Credit: Molly Saunders; Getty
Under Her Eye
“My 13-year-old heart exploded”: looking back at the hidden queer love story in Brokedown Palace
By Iman Qureshi
3 years ago
2 min read
2022 marks the 50th anniversary of the UK’s first official Pride march. To celebrate this milestone, Stylist is carving out space for stories of LGBTQ+ joy in our new series, The Moment That Made Me, in which we invite LGBTQ+ writers to reflect upon the moments they first felt seen and heard in popular culture. Here, playwright Iman Qureshi reflects upon the queer legacy of Brokedown Palace.
Saudi Arabia in the 90s was a place like no other. Famously, women were not allowed to drive. But that was just the tip of the enormous iceberg of control and oppression.

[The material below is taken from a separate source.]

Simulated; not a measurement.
{"formula": "BaPbMnSe3", "space_group": "Cmcm", "property": "magnetocrystalline anisotropy and orbital moments", "method": {"name": "r²SCAN with spin–orbit coupling, by second variation with a local stand-in for r²SCAN's exchange–correlation kernel in the spins' response", "program": "dft", "known_error": "On insulators with first-row d³ or high-spin d⁵ ions in our tests, it missed the measured anisotropy by up to 0.35 meV per magnetic atom."}, "notes": ["In the calculated order, spins are opposed in all of the Mn–Mn pairs at 4.32 Å and in none at 5.79 Å. The real crystal's pattern can be another.", "Orbital moments are means over a site's atoms, within atomic spheres, in second variation, and positive where parallel to the atom's spin.", "The finest k-mesh has 96 points, with 366 empty bands and a smearing of 0.05 eV.", "The anisotropy is for 0 K, and includes the dipolar energy. We haven't tested the orbital moments against measurements.", "An element's sites are numbered as they come in the structure.", "The remaining notes are on the crystal's structure and ground state.", "Without spin–orbit coupling, the gap in r²SCAN+rVV10 of a compound of Pb, Bi or Po can be far wider than the real one, as it is in PbTe and Bi₂Te₃.", "With spin–orbit coupling a gap in r²SCAN+rVV10 is usually too narrow, so it needn't be nearer the real one than the gap without.", "r²SCAN+rVV10 can choose the wrong magnetic order, or give one to a crystal that really has none."], "caution": "Some of these results are doubtful; see the notes after them.", "values": {"anisotropy_constant_MJ_per_m3": 0.038, "anisotropy_energy_meV_per_magnetic_atom": 0.041, "easy_axis": "[0.40 1 0]", "hard_axis": "c", "direction_is_clear_of_the_known_error": false, "orbital_moments_μB": {"spins along [0.40 1 0]": {"Mn": 0.014}, "spins along [1 −0.04 0]": {"Mn": 0.015}}}, "structure": {"cell": {"a": 4.316, "b": 14.176, "c": 11.43}, "sites": [["Ba", "4c", 0, 0.2528, 0.25], ["Pb", "4a", 0, 0, 0], ["Mn", "4c", 0, 0.5337, 0.25], ["Se", "4c", 0, 0.9307, 0.25], ["Se", "8f", 0, 0.358, 0.5761]], "relaxed_in": "r²SCAN+rVV10", "starting_structure": "a calculated one from the Open Quantum Materials Database"}, "ground_state": {"method": "r²SCAN+rVV10", "program": "dft", "energy_above_hull_meV_per_atom": 54, "magnetic_order": "antiferromagnetic"}, "notes_on_the_results": {"notes": ["Spin–orbit coupling is added to the collinear state by second variation. In r²SCAN the spin moments within atomic spheres are Mn ±4.20, Se2 ±0.04 μB. Without spin–orbit coupling, and on a rough k-mesh, the gap is about 1.7 eV.", "The easiest direction comes out as [0.40 1 0]. Spins along [1 −0.04 0] cost 0.041 meV per magnetic atom more, and along c, the hardest, 0.210. The barrier between the first two is K = 0.0378 MJ/m³, to within about 0.0001 from the k-points and their smearing. K is less than semilocal functionals usually miss by in an insulator, so which direction is easier isn't settled. The order has less symmetry than the crystal, and this is for the domain whose spins are reversed by the shortest step along [1 −1 0] and kept by that along [110].", "In meV per magnetic atom, the energy along [1 −0.04 0] less that along [0.40 1 0] is made of −0.005 from spin–orbit coupling in second variation and +0.047 from the dipolar fields of every atom's moment, an anion's too (without a sample's shape). Half the change in each element's spin–orbit energy is Ba +0.000, Pb +0.025, Mn −0.001, Se −0.026. That splits what two elements cause together equally between them, and would add up to the first part if second order were exact.", "The elements' parts nearly cancel, so second variation may be far off a self-consistent result.", "The remaining notes are on the crystal's structure and ground state.", "The ground state's band edges weren't searched for again with spin–orbit coupling, so its gap with that may be too wide."]}, "run_times": {"this_property": ["r²SCAN single point with force-theorem magnetic anisotropy, 2 runs (24 atoms, 12 k-points, spin-polarised): 2.6 min and 15 min (96-point k-mesh for the non-self-consistent bands) on 16 vCPUs (Intel Xeon).", "pymatgen, Ewald sums of magnetic dipoles: 1 s on 4 vCPUs (AMD EPYC).", "Together these used 4.7 vCPU-hours."]}}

Women had to wear black gowns called abayas over their clothes, and most would also wear a head and face covering too. They couldn’t work in public facing jobs such as shops, and restaurants were segregated into two areas: the ‘family section’ where women were permitted to be with children and their male spouses, and a singles section, chock full of men. Family sections were always concealed from view of the general public.

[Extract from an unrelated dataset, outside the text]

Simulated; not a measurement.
{"formula": "C13H18O3", "space_group": "P2_1", "property": "orbital make-up of the electronic states", "method": {"name": "r²SCAN+rVV10, with Löwdin's projections of the states", "program": "our DFT code", "known_error": "In our tests on 61 crystals, our DFT code and VASP agreed within 0.05 eV on a centre and 1 point on a share nine times in ten, but another choice of orbitals often changes a share by 10 to 60% of itself, and typically moves a centre by 0.1 eV, or by 0.3 for an early metal's d and 0.7 for a metal's p."}, "notes": ["Our DFT code projects the states on free atoms' orbitals, made orthogonal by Löwdin's method, and our own script averages over energy, so counts and shares are approximate.", "A shell's centre is the mean energy of the middle 80% of its filled states, over all its element's atoms, and its marks are the means around their 10% and 90% points. Its count includes its share of the bonds, so a formally empty shell has one too.", "What a shell has below the lowest energy that is counted, as in the 2s bands of N, O and F, is left out, so its count can be short.", "Energies are from the valence-band top, and states are counted down to −12 eV. A shell may have gaps between its marks, so its centre is a mean and needn't be a level. Weight in a distant band can pull a mark far out, and the centre too.", "The shares of the highest filled and the lowest empty state are means over any states that are degenerate with them. Those within 0.3 eV can differ, since a flatter band nearby can outweigh that state.", "The rest of the states lies in shells that aren't named, such as most elements' outer s, or in no orbital, as between the atoms.", "The remaining notes are on the crystal's structure and ground state.", "In a crystal of molecules, the gap in r²SCAN+rVV10 was typically 35 to 45% narrower than by G₀W₀ in our tests."], "structure": {"cell": {"a": 7.696, "b": 7.629, "c": 9.487, "beta": 97.15}, "sites": [["C", "2a", 0.0072, 0.0012, 0.3614], ["C", "2a", 0.0177, 0.3514, 0.8797], ["C", "2a", 0.0953, 0.4479, 0.7786], ["C", "2a", 0.1185, 0.3065, 0.0074], ["C", "2a", 0.1688, 0.7882, 0.1498], ["C", "2a", 0.1684, 0.886, 0.3992], ["C", "2a", 0.2495, 0.9945, 0.7793], ["C", "2a", 0.2702, 0.5, 0.8082], ["C", "2a", 0.2742, 0.8828, 0.2735], ["C", "2a", 0.2764, 0.9474, 0.5353], ["C", "2a", 0.2931, 0.3557, 0.0347], ["C", "2a", 0.3695, 0.4543, 0.9352], ["C", "2a", 0.4142, 0.4285, 0.4153], ["H", "2a", 0.0282, 0.7593, 0.6482], ["H", "2a", 0.0786, 0.4907, 0.5549], ["H", "2a", 0.0599, 0.2306, 0.0861], ["H", "2a", 0.1237, 0.7522, 0.4184], ["H", "2a", 0.1493, 0.9938, 0.8508], ["H", "2a", 0.1661, 0.6474, 0.1739], ["H", "2a", 0.2324, 0.7973, 0.0531], ["H", "2a", 0.3013, 0.1276, 0.7733], ["H", "2a", 0.302, 0.0178, 0.2439], ["H", "2a", 0.3211, 0.0832, 0.5262], ["H", "2a", 0.3286, 0.5774, 0.7301], ["H", "2a", 0.3548, 0.9043, 0.8186], ["H", "2a", 0.3113, 0.3319, 0.3888], ["H", "2a", 0.3687, 0.3179, 0.1342], ["H", "2a", 0.3999, 0.8176, 0.3023], ["H", "2a", 0.3943, 0.4956, 0.5139], ["H", "2a", 0.4092, 0.5266, 0.3306], ["H", "2a", 0.5052, 0.4954, 0.9562], ["O", "2a", 0.0697, 0.177, 0.3548], ["O", "2a", 0.1666, 0.9392, 0.6441], ["O", "2a", 0.4227, 0.8373, 0.5695]], "relaxed_in": "r²SCAN+rVV10", "starting_structure": "a measured one from the Crystallography Open Database"}, "values": {"filled_shells": {"C 2p": {"electrons_per_atom": 2.8, "centre_eV": -4.37, "lower_mark_eV": -8.5, "upper_mark_eV": -0.8}, "H 1s": {"electrons_per_atom": 0.7, "centre_eV": -4.97, "lower_mark_eV": -10.0, "upper_mark_eV": -1.6}, "O 2p": {"electrons_per_atom": 4.5, "centre_eV": -3.39, "lower_mark_eV": -7.9, "upper_mark_eV": -0.4}}, "shares_within_0.3_eV_of_the_valence_band_top_percent": {"C 2p": 66, "O 2p": 27, "H 1s": 6, "the rest": 1}, "shares_within_0.3_eV_of_the_conduction_band_bottom_percent": {"C 2p": 87, "H 1s": 4, "O 2p": 1, "the rest": 8}, "shares_of_the_highest_filled_state_percent": {"C 2p": 78, "O 2p": 16, "H 1s": 5, "the rest": 1}, "shares_of_the_lowest_empty_state_percent": {"C 2p": 86, "H 1s": 4, "O 2p": 2, "the rest": 8}}, "ground_state": {"method": "r²SCAN+rVV10", "program": "our DFT code", "energy_above_hull_meV_per_atom": 161, "magnetic_order": "none"}, "notes_on_the_results": {"notes": ["The remaining notes are on the crystal's structure and ground state.", "Its volume ends 9% smaller than in the measured structure from which it began. The calculation leaves out thermal and zero-point expansion."]}, "run_times": {"this_property": ["Our DFT code, r²SCAN+rVV10 single point with density of states (68 atoms, 48 k-points, 384-point k-mesh for the density of states): 3.4 min on 16 vCPUs (AMD EPYC)."]}}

Bookshops were also limited, and much of what came in was heavily vetted or censored. A map of the world in an Atlas would black out the word ‘Israel’. Magazines would frequently black out women’s flesh. I often wondered whose job it was to sit in an office with a bulk box of sharpies flipping through Good Housekeeping, Top Gear and John Grisham novels, redacting anything the Saudi government willed not to exist.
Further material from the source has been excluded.